During the trip, Grandi met Sudan’s Prime Minister Abdalla Hamdok and South Sudan’s President Sylva Kiir, at which they discussed how the two countries could work together to help their displaced populations.
The UN correspondent of the News Agency of Nigeria (NAN) recalled that after the governments of Sudan and South Sudan signed the Revitalised Peace Agreement in 2018, close to 300,000 South Sudanese refugees spontaneously returned, with over one million more displaced inside the country also going back to their homes.
In June, the Secretary-General’s Special Representative, Nicholas Haysom, warned that pervasive insecurity – in particular intercommunal violence – continued to obstruct the realisation of a durable and sustainable peace in South Sudan.
Haysom, who also heads the UN Mission in South Sudan, known as UNMISS said pervasive insecurity continued to obstruct the peace in the country, nearly three years after.
According to him, many of the requirements of the Revitalised Agreement had not been met.

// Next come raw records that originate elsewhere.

Relaxed structures: InAlP2

Biaxial strain was applied to InAlP2 in the (100) plane. Positive strain is tensile. Indices refer to the conventional cell of the ordered crystal (P-4m2). On the cubic axes of the simpler crystal in which Al and In aren't told apart, (100) is of the type {110}. The atoms and the rest of the lattice relaxed, so that the only stress is the imposed one.

InAlP2 (P-4m2), -3% biaxial strain in the (100) plane, relaxed in r2SCAN (our DFT code):
{"group": "Pmm2", "cell": {"a": 3.898, "b": 4.107, "c": 11.057}, "sites": [["Al", "1b", 0, 0.5, 0.1131], ["Al", "1c", 0.5, 0, 0.8827], ["In", "1b", 0, 0.5, 0.6324], ["In", "1c", 0.5, 0, 0.3623], ["P", "1a", 0, 0, 0.0023], ["P", "1a", 0, 0, 0.5023], ["P", "1d", 0.5, 0.5, 0.2308], ["P", "1d", 0.5, 0.5, 0.774]]}

InAlP2 (P-4m2), -3% biaxial strain in the (100) plane, relaxed in PBEsol (our DFT code):
{"group": "Pmm2", "cell": {"a": 3.889, "b": 4.103, "c": 11.001}, "sites": [["Al", "1b", 0, 0.5, 0.113], ["Al", "1c", 0.5, 0, 0.8824], ["In", "1b", 0, 0.5, 0.6322], ["In", "1c", 0.5, 0, 0.3623], ["P", "1a", 0, 0, 0.0025], ["P", "1a", 0, 0, 0.5025], ["P", "1d", 0.5, 0.5, 0.2313], ["P", "1d", 0.5, 0.5, 0.7738]]}

InAlP2 (P-4m2), -3% biaxial strain in the (100) plane, relaxed in LDA (CP2K):
{"group": "Pmm2", "cell": {"a": 3.861, "b": 4.073, "c": 10.93}, "sites": [["Al", "1b", 0, 0.5, 0.1131], ["Al", "1c", 0.5, 0, 0.8825], ["In", "1b", 0, 0.5, 0.6323], ["In", "1c", 0.5, 0, 0.3623], ["P", "1a", 0, 0, 0.0024], ["P", "1a", 0, 0, 0.5024], ["P", "1d", 0.5, 0.5, 0.231], ["P", "1d", 0.5, 0.5, 0.7741]]}

InAlP2 (P-4m2), -1.5% biaxial strain in the (100) plane, relaxed in r2SCAN (our DFT code):
{"group": "Pmm2", "cell": {"a": 3.958, "b": 4.06, "c": 11.228}, "sites": [["Al", "1b", 0, 0.5, 0.1145], ["Al", "1c", 0.5, 0, 0.8836], ["In", "1b", 0, 0.5, 0.6336], ["In", "1c", 0.5, 0, 0.364], ["P", "1a", 0, 0, 0.001], ["P", "1a", 0, 0, 0.5011], ["P", "1d", 0.5, 0.5, 0.23], ["P", "1d", 0.5, 0.5, 0.7722]]}

InAlP2 (P-4m2), -1.5% biaxial strain in the (100) plane, relaxed in PBEsol (our DFT code):
{"group": "Pmm2", "cell": {"a": 3.949, "b": 4.053, "c": 11.171}, "sites": [["Al", "1b", 0, 0.5, 0.1146], ["Al", "1c", 0.5, 0, 0.8834], ["In", "1b", 0, 0.5, 0.6334], ["In", "1c", 0.5, 0, 0.3641], ["P", "1a", 0, 0, 0.0011], ["P", "1a", 0, 0, 0.5011], ["P", "1d", 0.5, 0.5, 0.2305], ["P", "1d", 0.5, 0.5, 0.7719]]}

InAlP2 (P-4m2), -1.5% biaxial strain in the (100) plane, relaxed in LDA (CP2K):
{"group": "Pmm2", "cell": {"a": 3.921, "b": 4.024, "c": 11.099}, "sites": [["Al", "1b", 0, 0.5, 0.1146], ["Al", "1c", 0.5, 0, 0.8834], ["In", "1b", 0, 0.5, 0.6334], ["In", "1c", 0.5, 0, 0.364], ["P", "1a", 0, 0, 0.0011], ["P", "1a", 0, 0, 0.5011], ["P", "1d", 0.5, 0.5, 0.2302], ["P", "1d", 0.5, 0.5, 0.7721]]}

InAlP2 (P-4m2), +1.5% biaxial strain in the (100) plane, relaxed in r2SCAN (our DFT code):
{"group": "Pmm2", "cell": {"a": 3.981, "b": 4.078, "c": 11.57}, "sites": [["Al", "1b", 0, 0.5, 0.1151], ["Al", "1c", 0.5, 0, 0.8834], ["In", "1b", 0, 0.5, 0.6334], ["In", "1c", 0.5, 0, 0.3646], ["P", "1a", 0, 0, 0.0008], ["P", "1a", 0, 0, 0.5009], ["P", "1d", 0.5, 0.5, 0.2305], ["P", "1d", 0.5, 0.5, 0.7712]]}

InAlP2 (P-4m2), +1.5% biaxial strain in the (100) plane, relaxed in PBEsol (our DFT code):
{"group": "Pmm2", "cell": {"a": 3.969, "b": 4.069, "c": 11.511}, "sites": [["Al", "1b", 0, 0.5, 0.1152], ["Al", "1c", 0.5, 0, 0.8832], ["In", "1b", 0, 0.5, 0.6331], ["In", "1c", 0.5, 0, 0.3647], ["P", "1a", 0, 0, 0.0009], ["P", "1a", 0, 0, 0.501], ["P", "1d", 0.5, 0.5, 0.2312], ["P", "1d", 0.5, 0.5, 0.7708]]}

InAlP2 (P-4m2), +1.5% biaxial strain in the (100) plane, relaxed in LDA (CP2K):
{"group": "Pmm2", "cell": {"a": 3.942, "b": 4.04, "c": 11.437}, "sites": [["Al", "1b", 0, 0.5, 0.1153], ["Al", "1c", 0.5, 0, 0.8831], ["In", "1b", 0, 0.5, 0.6331], ["In", "1c", 0.5, 0, 0.3647], ["P", "1a", 0, 0, 0.0009], ["P", "1a", 0, 0, 0.5009], ["P", "1d", 0.5, 0.5, 0.2309], ["P", "1d", 0.5, 0.5, 0.771]]}

InAlP2 (P-4m2), +3% biaxial strain in the (100) plane, relaxed in r2SCAN (our DFT code):
{"group": "Pmm2", "cell": {"a": 3.949, "b": 4.139, "c": 11.741}, "sites": [["Al", "1b", 0, 0.5, 0.1147], ["Al", "1c", 0.5, 0, 0.8828], ["In", "1b", 0, 0.5, 0.6324], ["In", "1c", 0.5, 0, 0.3639], ["P", "1a", 0, 0, 0.0014], ["P", "1a", 0, 0, 0.5016], ["P", "1d", 0.5, 0.5, 0.2315], ["P", "1d", 0.5, 0.5, 0.7716]]}

InAlP2 (P-4m2), +3% biaxial strain in the (100) plane, relaxed in PBEsol (our DFT code):
{"group": "Pmm2", "cell": {"a": 3.935, "b": 4.129, "c": 11.681}, "sites": [["Al", "1b", 0, 0.5, 0.1148], ["Al", "1c", 0.5, 0, 0.8824], ["In", "1b", 0, 0.5, 0.632], ["In", "1c", 0.5, 0, 0.364], ["P", "1a", 0, 0, 0.0016], ["P", "1a", 0, 0, 0.5017], ["P", "1d", 0.5, 0.5, 0.2322], ["P", "1d", 0.5, 0.5, 0.7712]]}

InAlP2 (P-4m2), +3% biaxial strain in the (100) plane, relaxed in LDA (CP2K):
{"group": "Pmm2", "cell": {"a": 3.909, "b": 4.1, "c": 11.606}, "sites": [["Al", "1b", 0, 0.5, 0.1149], ["Al", "1c", 0.5, 0, 0.8824], ["In", "1b", 0, 0.5, 0.632], ["In", "1c", 0.5, 0, 0.364], ["P", "1a", 0, 0, 0.0015], ["P", "1a", 0, 0, 0.5017], ["P", "1d", 0.5, 0.5, 0.232], ["P", "1d", 0.5, 0.5, 0.7713]]}

InAlP2 (P-4m2), +3% biaxial strain in the (100) plane, other dimensions held, relaxed in r2SCAN (our DFT code):
{"group": "Pmm2", "cell": {"a": 4.018, "b": 4.139, "c": 11.741}, "sites": [["Al", "1b", 0, 0.5, 0.1152], ["Al", "1c", 0.5, 0, 0.8833], ["In", "1b", 0, 0.5, 0.6331], ["In", "1c", 0.5, 0, 0.3646], ["P", "1a", 0, 0, 0.0008], ["P", "1a", 0, 0, 0.501], ["P", "1d", 0.5, 0.5, 0.2309], ["P", "1d", 0.5, 0.5, 0.771]]}

InAlP2 (P-4m2), +3% biaxial strain in the (100) plane, other dimensions held, relaxed in PBEsol (our DFT code):
{"group": "Pmm2", "cell": {"a": 4.009, "b": 4.129, "c": 11.681}, "sites": [["Al", "1b", 0, 0.5, 0.1154], ["Al", "1c", 0.5, 0, 0.883], ["In", "1b", 0, 0.5, 0.6329], ["In", "1c", 0.5, 0, 0.3648], ["P", "1a", 0, 0, 0.0009], ["P", "1a", 0, 0, 0.501], ["P", "1d", 0.5, 0.5, 0.2315], ["P", "1d", 0.5, 0.5, 0.7705]]}

InAlP2 (P-4m2), +3% biaxial strain in the (100) plane, other dimensions held, relaxed in LDA (CP2K):
{"group": "Pmm2", "cell": {"a": 3.981, "b": 4.1, "c": 11.606}, "sites": [["Al", "1b", 0, 0.5, 0.1155], ["Al", "1c", 0.5, 0, 0.8829], ["In", "1b", 0, 0.5, 0.6328], ["In", "1c", 0.5, 0, 0.3649], ["P", "1a", 0, 0, 0.0009], ["P", "1a", 0, 0, 0.501], ["P", "1d", 0.5, 0.5, 0.2314], ["P", "1d", 0.5, 0.5, 0.7706]]}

Grandi urged continued support for the initiative, which aims to find lasting solutions for refugees, Internally Displaced People (IDPs), returnees and host communities, through reform, political transformation, security, development and national reconciliation.
“This initiative is a unique opportunity to place the respective governments and displaced people at the center of planning for the future, and so, it will require concerted efforts to ensure their sustained stability and security,” he said.